Cross-national conversations also provide vital stimulus. Cozier’s work with Fung — born in Trinidad, resident in Canada since 1973 — is an apt example. They met after Fung saw Cozier’s 2001 show Intersection +. He began taping interviews with Cozier, and they collaborated on a video installation, The Unbearable State of Sliced Bread (2004), shown by curator Andrea Fatona at the A-Space Gallery in Toronto. Then Fung decided to turn his footage into a documentary, even though, as he puts it, “I don’t like documentaries about artists. I find the mediating lens puts me at a distance from the artwork.”

Uncomfortable uses several strategies to close that distance. It zooms in on the artworks themselves, then cuts away to Cozier analysing the real-world objects — furniture, building materials, a particular kind of palm tree, the podiums where athletes receive their medals — that are the etymological roots of his private vocabulary. Cozier recreates Art and Nation (Notes), Learn from Day #1 (1998), the piece that first caught Fung’s attention, a blackboard whose chalk inscription declares an “Us” and a “Them”, and pokes fun at the nationalist agendas communicated through classroom rote-learning. And just as Cozier’s work circles obsessively over a set of intractable problems and puzzling symbols, Fung’s unresolved narrative ends where it starts; he constructs sequences from material recorded sometimes years apart, and leaves in obvious discontinuities.

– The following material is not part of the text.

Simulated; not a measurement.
{"material": "amorphous Si₈₃Sr₁₇ oxynitride with 76% N", "family": "silicate glasses and oxynitrides", "design": {"base": "Si", "second": "Sr", "second_percent": 17, "third": null, "third_percent": 0, "fourth": null, "fourth_percent": 0, "nitrogen": 76}, "nominal_atomic_percent": {"N": 43.33, "O": 13.68, "Si": 35.68, "Sr": 7.31}, "method": "The learned potential PET-MAD-S 1.6 cooled 6 melts of about 100 atoms (starting temperature 3800 to 4200 K) at 84 to 92 K/ps, with its pressure corrected to DFT's, to 45% of their starting temperature, and then to 300 K in a few ps. r²SCAN+rVV10 then relaxed each glass's atoms and volume at 0 K. Springs kept the hot anions from pairing. So fast a quench leaves more disorder than a real glass has, and the composition may really crystallise or unmix. VASP then calculated the cells in r²SCAN+rVV10 at one k-point, without spin. A cell counts as relaxed if no force is over 0.15 eV/Å. A learned potential proposes how the ions follow a strain or a field, and directions in which it slides are pinned. That can leave one cell's modulus a fifth too high. The moduli are Voigt's averages, an upper bound. Neighbours are counted within 1.32 times the cation's usual distance to its three nearest anions, and their means are over the cations. The mean bond length averages each kind of bond's median. The formation energy is from the elements' crystals and molecules, whose runs had their own cutoff and k-meshes, with no correction. The electrons' responses are plain r²SCAN's. The spectrum is of independent electrons on a finer mesh, with the empty bands raised by HSE06's shift. Tauc's line is fitted where α is 30,000 to 200,000 per cm, and no gap is given where it ends well below the cells' lowest transitions. The index is at 633 nm, from ε∞ in a finite field, with that spectrum's dispersion.", "check_against_measurements": {"summary": "Against measurements on dense films and bulk glasses of oxides and oxynitrides, this method's mean error, and its root-mean-square error in a change, were: density 1% low and 5% (45 cases); Young's modulus 18% low and 21% (29 cases); index 1% high and 3% (34 cases); dielectric constant κ 3% low and 37% (76 cases); Tauc gap 13% low and 23% (31 cases, and 1 with no value). Over amorphous materials of all sorts, they were 1% high and 2% for 50 bond lengths, and 1% high and 13% for 53 coordination numbers. No formation energy or thermal conductivity was compared.", "properties": {"density": {"bar": "met", "least_change_taken_as_resolved": "12%"}, "Young's modulus": {"bar": "missed, with an error in a change of 21% (23% among films), against a bar of 11% and 64% for predicting no change", "least_change_taken_as_resolved": "26%"}, "refractive index": {"bar": "missed, with an error in a change of 4.1% among films, against a bar of 3.5% and 19% for predicting no change", "least_change_taken_as_resolved": "7%"}, "dielectric constant κ": {"bar": "missed, with an error in a change of 37% (45% among films), against a bar of 15% and 90% for predicting no change", "least_change_taken_as_resolved": "45%"}, "Tauc gap": {"bar": "missed, with an error in a change of 23%, against a bar of 9% and 39% for predicting no change", "least_change_taken_as_resolved": "26%"}, "mean bond length": {"bar": "missed, with an error in a change of 2.7% among films, against a bar of 2% and 22% for predicting no change", "least_change_taken_as_resolved": "4%"}, "mean coordination number": {"bar": "missed, with an error in a change of 13% (15% among films), against a bar of 10% and 69% for predicting no change", "least_change_taken_as_resolved": "17%"}}}, "density_g_per_cm3": {"mean": 3.237, "standard_error": 0.037, "cells": 6}, "youngs_modulus_gpa": {"mean": 154.77, "standard_error": 9.199, "cells": 6}, "refractive_index": {"mean": 1.924, "standard_error": 0.005, "cells": 4}, "static_dielectric_constant": {"mean": 9.582, "standard_error": 0.238, "cells": 4}, "tauc_gap_ev": {"mean": 4.681, "standard_error": 0.078, "cells": 4}, "mean_coordination": {"mean": 4.473, "standard_error": 0.052, "cells": 6}, "mean_bond_length_angstrom": {"mean": 1.985, "standard_error": 0.012, "cells": 6}, "formation_energy_ev_per_atom": {"mean": -1.565, "standard_error": 0.013, "cells": 6}, "reuss_lower_bound_on_youngs_modulus_gpa": 147.696, "neighbours": {"N": {"Si": {"number": 2.673, "median_distance_angstrom": 1.733}, "Sr": {"number": 0.838, "median_distance_angstrom": 2.754}}, "O": {"Si": {"number": 1.89, "median_distance_angstrom": 1.665}, "Sr": {"number": 1.049, "median_distance_angstrom": 2.653}}, "Si": {"N": {"number": 3.248, "median_distance_angstrom": 1.733}, "O": {"number": 0.724, "median_distance_angstrom": 1.665}}, "Sr": {"N": {"number": 4.955, "median_distance_angstrom": 2.754}, "O": {"number": 1.955, "median_distance_angstrom": 2.653}}}, "spectrum": {"note": "Near and below the gap it includes the defect states that so fast a quench leaves.", "photon_energy_ev": [3.7, 4.2, 4.7, 5.2, 5.7, 6.2, 6.7, 7.2, 7.7], "epsilon_2": [0.0, 0.006, 0.038, 0.172, 0.506, 0.978, 1.63, 2.265, 2.883]}, "notes_on_the_results": {"remarks": ["HSE06's highest filled and lowest empty levels at Γ, which may be a defect's, lie 4.02, 4.23, 4.16, 4.24 eV apart in the cells. It puts the six levels on each side of the gap 0.91 eV further apart, on average, than r²SCAN does.", "Tauc's line is fitted to the cells' mean r²SCAN spectrum of independent electrons, raised by that much, where α is 30,000 to 200,000 cm⁻¹. α first reaches 10,000 cm⁻¹ at 5.00 eV and 100,000 cm⁻¹ at 6.00 eV.", "The cells' own indices are 1.933, 1.916, 1.917, 1.932, and those cells' mean density is 3.292 g/cm³."]}, "run_times": ["melt and quench on the learned potential PET-MAD-S 1.6 (with VASP's single points, to correct its pressure), 6 runs (98 to 102 atoms): 6,784 to 7,809 s each on 4 vCPUs (AMD EPYC).", "r²SCAN+rVV10 relaxation in VASP, 6 runs (98 to 102 atoms): 179 to 3,213 s each on 16 vCPUs (AMD EPYC, Intel Xeon).", "r²SCAN response to a field in VASP, 4 runs (98 to 102 atoms): 691 to 1,503 s each on 16 vCPUs (AMD EPYC, Intel Xeon).", "r²SCAN+rVV10 force constants in VASP, 4 runs (98 to 102 atoms): 398 to 763 s each on 16 vCPUs (AMD EPYC).", "r²SCAN+rVV10 elastic constants in VASP, 6 runs (98 to 102 atoms): 616 to 1,076 s each on 16 vCPUs (AMD EPYC, Intel Xeon).", "HSE06 levels in VASP, 4 runs (98 to 102 atoms): 92 to 178 s each on 16 vCPUs (AMD EPYC, Intel Xeon).", "r²SCAN optical spectrum in VASP, 4 runs (98 to 102 atoms): 525 to 681 s each on 16 vCPUs (AMD EPYC)."]}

Though Uncomfortable will air on Canadian television later this year, there are currently no plans to screen it in Trinidad. And after a couple of years of travelling and showing abroad, Cozier has hunkered down and returned, as he always does, to drawing: to a new series with dark, sinister tones. “I’m trying to get rid of the rhetorical, get rid of all the familiar symbolism. I’m extending and expanding the vocabulary.” The images are sometimes nightmarish, often sardonic: a man in a fenced enclosure gobbling human flesh; a dog that marks the corners of its territory — the page — with yellow splashes; flocks of hummingbirds performing suspicious tasks; a slice of cake topped with an obscenely round, red cherry.

 “Drawing is my thought process,” Cozier says. “It’s about investigation, speculation.” Drawing is also a deliberate choice, the ephemerality of “notes on little pieces of paper” a response to the monumentality of painting on canvas. “Note-taking to me is conceptually very important. It has to do with notions of being sure and unsure.” Drawing becomes a performative act: “When I make those marks, there’s a sense of being alive.”

Ornate script spirals and fills empty spaces on the pages. Heavy sepia washes, nervous pen-strokes, rubber-stamped shapes that flirt with thoughtless replication, and the sense of a narrative in fragments. “I’m using the vocabulary and trying to find my way through it,” Cozier says. Looking at the drawings, I’m tempted to shuffle them like cards, see if I can make them tell a story. I can’t, at least not yet.

It makes me a feel a little bit uncomfortable.